Motilal Oswal Securities has given a buy recommendation on Trent with a target price of Rs 500. Shares of Trent traded at Rs 443.2 around 10 am on 11 July, 2019.

The brokerage has set a one-year horizon for the stock to hit the target price.

Investment rationale-Eying strong growth Westside is a well-oiled business format with a right product proposition, pricing and favorable store economics.

It now plans to replicate Westside’s success in Zudio, which will have competitive pricing and value products targeted at the youth.

This should drive healthy footfalls and conversions.

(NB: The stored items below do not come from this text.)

Simulation summary

[r²SCAN+rVV10] adsorbate-free Si(001)-2×1 with SB steps in the rebonded configuration, reaction SiH4(g) → SiH3* + H* (dissociative adsorption) at two neighbouring rebonded atoms at a step's foot (bare Si and bare Si), A = 4.73 nm² per surface cell (remark: not checked against measurements; the steps were kept buckled, though a level form with spins is lower in some methods): adsorption energy before reaction (negative if bound) = -0.44 eV
[rev-vdW-DF2//r²SCAN+rVV10] α-cristobalite SiO2(101) with 4.9 single silanols per nm², reaction O-H* + SiMeCl3 → O-SiMeCl2* + HCl (first ligand exchange), 1.63 nm² cell (remark: not checked against measurements): adsorption energy before reaction (negative if bound) = -0.45 eV, reaction energy (from the separated reactants to the separated products) = -0.39 eV, reaction energy (from the separated reactants to the separated products, at the best site found) = -0.47 eV, reaction energy (from the separated reactants to the adsorbed products, before desorption) = -0.83 eV, desorption energy of the gaseous product = 0.45 eV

## Ti3Ta3C4Si2 (P3m1), +1.6% biaxial strain in the (0001) plane, other dimensions held
GGA-PBE results
calculated bandgap energy: 0.00 eV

Simulation summary

GaMnV [I4mm], -1.5% uniaxial deformation along [001] by DFT-r2SCAN => volume per atom 12.4 Å³ per atom
VRb2Cl3F [Immm] by DFT-r2SCAN (remark: not the ground state) => volume per atom 25.2 Å³ per atom
IrTaSi [F-43m], -1.5% biaxial strain parallel to (001) by PET-MAD-S 1.6 (machine-learned potential) => volume per atom 17.2 Å³ per atom [experimental value: unstrained IrTaSi (Pnma): volume 14.64 Å³/atom (diffraction)]
Zr2MnZn3 [R-3m] by DFT-PBEsol => volume per atom 15.8 Å³ per atom
Mg5S4Te [R3m] by r2SCAN+D3(BJ)-ATM => volume per atom 24.3 Å³ per atom
GaLaSe2 [P2_1], +2% biaxial strain parallel to (001) by DFT (LDA) => volume per atom 24.0 Å³ per atom
CuAuCo2 [P4/mmm] by DFT-HSE06 => volume per atom 13.7 Å³ per atom
TaSnVS6 [P3m1] by optPBE-vdW => volume per atom 21.0 Å³ per atom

Against this promising backdrop, the company targets to double its store count potentially in three years (adding 60 stores).

Subsequently, we have revised our store addition estimate for Westside and Zudio to 35 and 40 annually against 23 and 25 earlier, respectively. Setting the base for growth Keeping in mind its ambitious plans and accelerated growth, the company has announced equity fund raising plans of Rs 1,550 crore in end-June.

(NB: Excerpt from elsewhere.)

Simulation summary

At the DFT-r2SCAN level, Be₂RuNi₂ (I4/mmm, No. 139) (remark: the magnetic order is undecided) shows a magnetic moment of 0.33 μ_B/atom.
At the DFT-PBEsol level, Zr(SO4)(SeO3) (P3) shows a magnetic moment of 0.00 μ_B/atom.
According to DFT-r2SCAN, RhFe₂Ge (F-43m, No. 216) has a volume per atom of 12.7 Å^3/atom.
According to r²SCAN+D3, CdCu₂SrCl₆ (P312, No. 149) has a formation energy from the elements of -1.49 eV per atom.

The proceeds will largely be used to expand its capabilities, including setting up of backend systems (warehouse and automation), digitization of stores and processes to support pace of store adds and store addition along with select buy-outs of old stores.

At the same time, the proceeds will also ensure Trent remains a net cash company. Return on investment to improve over next three years According to our calculations, Westside garners mid-teens RoCE, but the upcoming investments in scaling up both Westside and Zudio may keep the return profile in single digits.

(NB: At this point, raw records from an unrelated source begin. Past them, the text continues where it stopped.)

| crystal | space group | method | remark | result |
|---|---|---|---|---|
| Ru2CrV5 | I4/mmm | DFT (r2SCAN) | - | reflectivity (450 nm) 60 %; reflectivity (550 nm) 59 %; reflectivity (633 nm) 58 %; reflectivity (650 nm) 58 % |
| Mg2FeCo3 | R-3m | DFT (r2SCAN) | metallic, and in good metals electrons carry most of the heat | Pugh's ratio B/G 1.80; vl 6.03 km s⁻¹; transverse sound velocity 3.41 km s⁻¹; mean sound velocity vm 3.79 km s⁻¹; characteristic Debye temperature Θ 473 K; κ_min 1.3 W/m·K |
| tungsten phosphide | P-6m2 | DFT (r2SCAN) | - | imaginary part of the interband dielectric function at 3 eV 15; imaginary part of the interband dielectric function at 5 eV 13 |
| VZnBaF7 | P2_1/c | r²SCAN+U | - | number of electrons in occupied 5p states per Ba atom 6.0; mean energy of the filled barium 5p states measured from the valence band edge -11.36 eV; number of electrons in occupied 3d states per Zn atom 10; mean energy of the filled zinc 3d states measured from the valence band edge -4.95 eV; number of electrons in occupied 3d states per V atom 2.9; mean energy of the filled vanadium 3d states measured from the valence band edge -2.30 eV |
| Co3VNb2 | P6_3/mmc | DFT (r2SCAN) | - | density of electronic states at εF 0.94 per eV per atom |
| Fr2NaBi | P63/mmc | DFT (r2SCAN) | - | r2SCAN-calculated gap in the absence of spin-orbit effects 0.21 eV |
| Au3Pd2Ca | P6/mmm | DFT (r2SCAN) | - | number of electrons in occupied 4d states per Pd atom 9.6; band center ε_4d − EF of occupied Pd states -2.18 eV; number of electrons in occupied 5d states per Au atom 9.7; band center ε_5d − EF of occupied Au states -4.38 eV |
| MgAg2SiS4 | I-42m | hybrid DFT (HSE06) | - | calculated bandgap 2.64 eV |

"We have revised our cumulative capex estimate by 3.4 times to Rs 1040 crore over FY19-21.

Further, we expect RoIC to languish at nearly 10 per cent in FY20E, but believe it will recover to healthy mid-teens level over the next 2-3 years on Zudio driving scale benefits, accelerated store addition and backend synergies.

Over FY19-21, we expect revenue, Ebitda, PAT CAGR of 23 per cent, 27 per cent and 60 per cent, respectively," said the brokerage. Valuation and view As per the brokerage, Trent is likely to face near-term impact of equity dilution on earnings growth and RoIC.

However, over a three-year period, the dilution could drive accelerated growth, which, in the brokerage's view, is not fully captured in valuations as of now.

Implied EV and Ebitda and P/E remain rich at 39 times and 58 times, respectively, on FY21E.

"We raise our SOTP-based target price to Rs 500, against Rs 440 earlier, valuing Westside and Zara at 26 times EV/Ebitda and Star at 1 time EV/sales on Sep’21E," said the brokerage.

Westside and Zara are valued at a 30 per cent premium to industry average.

The implied target price is at par with the three-year average.